On June 27, 2011, the 25 human beings who comprise the Seattle Mariners celebrated another day of their long, ceaseless slog towards oblivion by playing in a baseball game. The game proved an apt metaphor for their lives, as profound feelings of hopelessness and powerlessness quickly led the ballplayers towards a calm resignation to their fate, à la Bruce Willis in Armageddon or Tim Robbins in Mission to Mars. Sadly, the game turned out to be slightly less spectacularly exciting than either of those cinematic touchstones. Tonight's Mariners game didn’t explode into big honkin’ fireballs, and it didn’t compleat into psychedelic transcendence. No, it just kind of sputtered to its obvious, banal conclusion.

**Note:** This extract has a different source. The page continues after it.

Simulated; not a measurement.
{"material": "amorphous Ga₀.₆Ba₀.₄O₁.₃ on 4H-SiC", "family": "amorphous insulators on GaN and silicon carbide", "design": {"channel": "4H-SiC", "host": "Ga", "guest": "Ba", "share": 0.4, "nitrogen": 0}, "what": "one periodic stack of amorphous Ga₀.₆Ba₀.₄O₁.₃ and 4H-SiC(0001), with two interfaces", "formula": "Ba17Ga26C120H24O68Si120", "method": "Quenched from the melt with the learned potential PET-MAD, and partly relaxed in r²SCAN with the channel's inner planes held. The barriers use this stack's line-up, HSE06 edges for the channel, and dielectric-dependent PBE0 edges for the vibrating glass. The channel is two mirrored halves, whose backs are capped with hydrogen and face each other across a gap.", "check_against_measurements": {"summary": "Barriers for holes were compared with 18 photoemission values from three groups, mostly of simple oxides on GaN. A change of insulator within one group's values was 0.63 eV off, against 1.03 eV for predicting no change, but among the metal oxides alone it was hardly better than predicting no change. Barriers for electrons failed the same check (1.6 eV off, no better than no change), and oxynitrides, the interface's own dipole and the other properties are unchecked.", "properties": {"barrier for holes": {"bar": "missed, with an error in a change of 0.63 eV, where 0.5 was allowed and predicting no change gives 1.03", "least_change_taken_as_resolved": "0.65 eV"}}, "failed": {"barrier for electrons": "an error in a change of 1.63 eV, against a bar of 0.50 and 1.60 for predicting no change"}}, "known_limit": "Against 12 measured cases on GaN and SiC, ten of this method's conduction edges were within about 0.8 eV, as often high as low. MgO's was about 3 eV too low, and that of an oxide of Al and Ti 1.5 eV too high. So a change in the barrier for electrons between insulators was no better than predicting none.", "caveats": ["By our own rule, a cell is partly crystallised if its cations' strongest Bragg peak is over half a perfect crystal's. Glassy ones have 0.15 to 0.4 of it, and some lie between.", "The hybrid's gaps of these glasses can miss those of real films by about 2 eV either way. Silica's is 9.9 eV against a measured 8.9 (Afanas'ev and Stesmans, 2000), and MgO's barriers on GaN are 2.3 eV for holes and 0.1 for electrons, against a measured 1.2 and 2.8 (Supardan and colleagues, 2019)."], "quench_ps": 13.8, "partly_crystallised": false, "strongest_bragg_peak_of_the_cations": 0.249, "barriers_ev": {"electrons": 0.149, "holes": 1.893}, "r2scan_gap_at_one_k_point_ev": 2.418, "largest_force_left_ev_angstrom": 1.964, "structure_from_learned_potential": {"lattice_angstrom": [[9.228, 5.328, 0.0], [-9.228, 5.328, 0.0], [0.0, 0.0, 48.403]], "sites_fractional": [["Si", 0.0029, 0.5019, 0.566], ["Si", 0.1683, 0.8379, 0.5657], ["Si", 0.9997, 0.9994, 0.5657], ["Si", 0.1673, 0.3335, 0.5672], ["Si", 0.3364, 0.6679, 0.5665], ["Si", 0.3366, 0.1685, 0.5652], ["Si", 0.5015, 0.4988, 0.5665], ["Si", 0.6683, 0.8358, 0.5666], ["Si", 0.497, 0.9977, 0.5661], ["Si", 0.6663, 0.3307, 0.5647], ["Si", 0.8336, 0.6656, 0.5664], ["Si", 0.8315, 0.1682, 0.5655], ["C", 0.1685, 0.669, 0.5537], ["C", 0.3339, 0.0014, 0.5524], ["C", 0.1676, 0.1672, 0.554], ["C", 0.3342, 0.4994, 0.5536], ["C", 0.5012, 0.8333, 0.5534], ["C", 0.5018, 0.3342, 0.5524], ["C", 0.6676, 0.6677, 0.5539], ["C", 0.8346, 0.0025, 0.5532], ["C", 0.6652, 0.1645, 0.5527], ["C", 0.8348, 0.4994, 0.5535], ["C", 0.9992, 0.8329, 0.5531], ["C", 0.0008, 0.3344, 0.5536], ["Si", 0.167, 0.667, 0.5143], ["Si", 0.3335, 0.0003, 0.5138], ["Si", 0.1668, 0.167, 0.5144], ["Si", 0.3335, 0.4998, 0.5145], ["Si", 0.5001, 0.8331, 0.5143], ["Si", 0.5001, 0.3335, 0.5138], ["Si", 0.6666, 0.6669, 0.5145], ["Si", 0.8333, 0.0003, 0.5141], ["Si", 0.6661, 0.166, 0.5139], ["Si", 0.8338, 0.5, 0.5141], ["Si", 0.9997, 0.8332, 0.5141], ["Si", 0.0003, 0.3337, 0.5143], ["C", 0.1667, 0.5, 0.5013], ["C", 0.3333, 0.8333, 0.5013], ["C", 0.1667, 1.0, 0.5013], ["C", 0.3333, 0.3333, 0.5013], ["C", 0.5, 0.6667, 0.5013], ["C", 0.5, 0.1667, 0.5013], ["C", 0.6667, 0.5, 0.5013], ["C", 0.8333, 0.8333, 0.5013], ["C", 0.6667, 1.0, 0.5013], ["C", 0.8333, 0.3333, 0.5013], ["C", 0.0, 0.6667, 0.5013], ["C", 0.0, 0.1667, 0.5013], ["Si", 0.1667, 0.5, 0.4621], ["Si", 0.3333, 0.8333, 0.4621], ["Si", 0.1667, 1.0, 0.4621], ["Si", 0.3333, 0.3333, 0.4621], ["Si", 0.5, 0.6667, 0.4621], ["Si", 0.5, 0.1667, 0.4621], ["Si", 0.6667, 0.5, 0.4621], ["Si", 0.8333, 0.8333, 0.4621], ["Si", 0.6667, 1.0, 0.4621], ["Si", 0.8333, 0.3333, 0.4621], ["Si", 0.0, 0.6667, 0.4621], ["Si", 0.0, 0.1667, 0.4621], ["C", 0.1667, 0.6667, 0.4491], ["C", 0.3333, 0.0, 0.4491], ["C", 0.1667, 0.1667, 0.4491], ["C", 0.3333, 0.5, 0.4491], ["C", 0.5, 0.8333, 0.4491], ["C", 0.5, 0.3333, 0.4491], ["C", 0.6667, 0.6667, 0.4491], ["C", 0.8333, 0.0, 0.4491], ["C", 0.6667, 0.1667, 0.4491], ["C", 0.8333, 0.5, 0.4491], ["C", 0.0, 0.8333, 0.4491], ["C", 0.0, 0.3333, 0.4491], ["Si", 0.1667, 0.6667, 0.4101], ["Si", 0.3333, 0.0, 0.4101], ["Si", 0.1667, 0.1667, 0.4101], ["Si", 0.3333, 0.5, 0.4101], ["Si", 0.5, 0.8333, 0.4101], ["Si", 0.5, 0.3333, 0.4101], ["Si", 0.6667, 0.6667, 0.4101], ["Si", 0.8333, 0.0, 0.4101], ["Si", 0.6667, 0.1667, 0.4101], ["Si", 0.8333, 0.5, 0.4101], ["Si", 0.0, 0.8333, 0.4101], ["Si", 0.0, 0.3333, 0.4101], ["C", 1.0, 0.5, 0.3972], ["C", 0.1667, 0.8333, 0.3972], ["C", 0.0, 0.0, 0.3972], ["C", 0.1667, 0.3333, 0.3972], ["C", 0.3333, 0.6667, 0.3972], ["C", 0.3333, 0.1667, 0.3972], ["C", 0.5, 0.5, 0.3972], ["C", 0.6667, 0.8333, 0.3972], ["C", 0.5, 1.0, 0.3972], ["C", 0.6667, 0.3333, 0.3972], ["C", 0.8333, 0.6667, 0.3972], ["C", 0.8333, 0.1667, 0.3972], ["Si", 1.0, 0.5, 0.3581], ["Si", 0.1667, 0.8333, 0.3581], ["Si", 0.0, 0.0, 0.3581], ["Si", 0.1667, 0.3333, 0.3581], ["Si", 0.3333, 0.6667, 0.3581], ["Si", 0.3333, 0.1667, 0.3581], ["Si", 0.5, 0.5, 0.3581], ["Si", 0.6667, 0.8333, 0.3581], ["Si", 0.5, 1.0, 0.3581], ["Si", 0.6667, 0.3333, 0.3581], ["Si", 0.8333, 0.6667, 0.3581], ["Si", 0.8333, 0.1667, 0.3581], ["C", 0.1667, 0.6667, 0.3451], ["C", 0.3333, 0.0, 0.3451], ["C", 0.1667, 0.1667, 0.3451], ["C", 0.3333, 0.5, 0.3451], ["C", 0.5, 0.8333, 0.3451], ["C", 0.5, 0.3333, 0.3451], ["C", 0.6667, 0.6667, 0.3451], ["C", 0.8333, 0.0, 0.3451], ["C", 0.6667, 0.1667, 0.3451], ["C", 0.8333, 0.5, 0.3451], ["C", 0.0, 0.8333, 0.3451], ["C", 0.0, 0.3333, 0.3451], ["H", 0.1667, 0.6667, 0.323], ["H", 0.3333, 0.0, 0.323], ["H", 0.1667, 0.1667, 0.323], ["H", 0.3333, 0.5, 0.323], ["H", 0.5, 0.8333, 0.323], ["H", 0.5, 0.3333, 0.323], ["H", 0.6667, 0.6667, 0.323], ["H", 0.8333, 0.0, 0.323], ["H", 0.6667, 0.1667, 0.323], ["H", 0.8333, 0.5, 0.323], ["H", 0.0, 0.8333, 0.323], ["H", 0.0, 0.3333, 0.323], ["Si", 0.001, 0.5028, 0.0001], ["Si", 0.1687, 0.8318, 0.9995], ["Si", 0.0054, 0.0031, 0.0009], ["Si", 0.1705, 0.3356, 0.9997], ["Si", 0.3316, 0.6634, 0.9995], ["Si", 0.337, 0.1731, 0.998], ["Si", 0.5003, 0.4999, 0.9993], ["Si", 0.6716, 0.8364, 0.0001], ["Si", 0.5025, 0.0022, 0.0066], ["Si", 0.6697, 0.3397, 0.999], ["Si", 0.8352, 0.6707,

Tonight's game serves as a reminder that sometimes the most likely outcome does indeed happen. Sometimes, luck just sort of balances out. Sometimes, miniscule differences in talent really are all that matters. The Mariners offense is bad, and tonight it performed badly against quality pitching. The Mariners pitching is good, and tonight it performed well against low-quality hitting. Unfortunately, the Mariners hitting was slightly more bad than the Mariners pitching was good, and Atlanta's pitching was slightly more good than Atlanta's hitting was bad. Nothing new here. Same ol’, same ol’.
The defeat stands as one among many, indistinguishable from the many thousands of losses that all involved have already suffered through in their long, colossally successful careers as professional athletes. Today, they may have succumbed meekly to defeat, but that doesn’t matter. Tomorrow, the Mariners will get up and try again. And maybe, just maybe, they’ll decide to make a change. Maybe they’ll decide to seize control, carpe diem, take full responsibility for their lives. They’ll refuse to lose. They’ll play to win. They’ll believe in themselves and give it their all, and at the end of the day they WILL win that ballgame. Unless, of course, they don’t.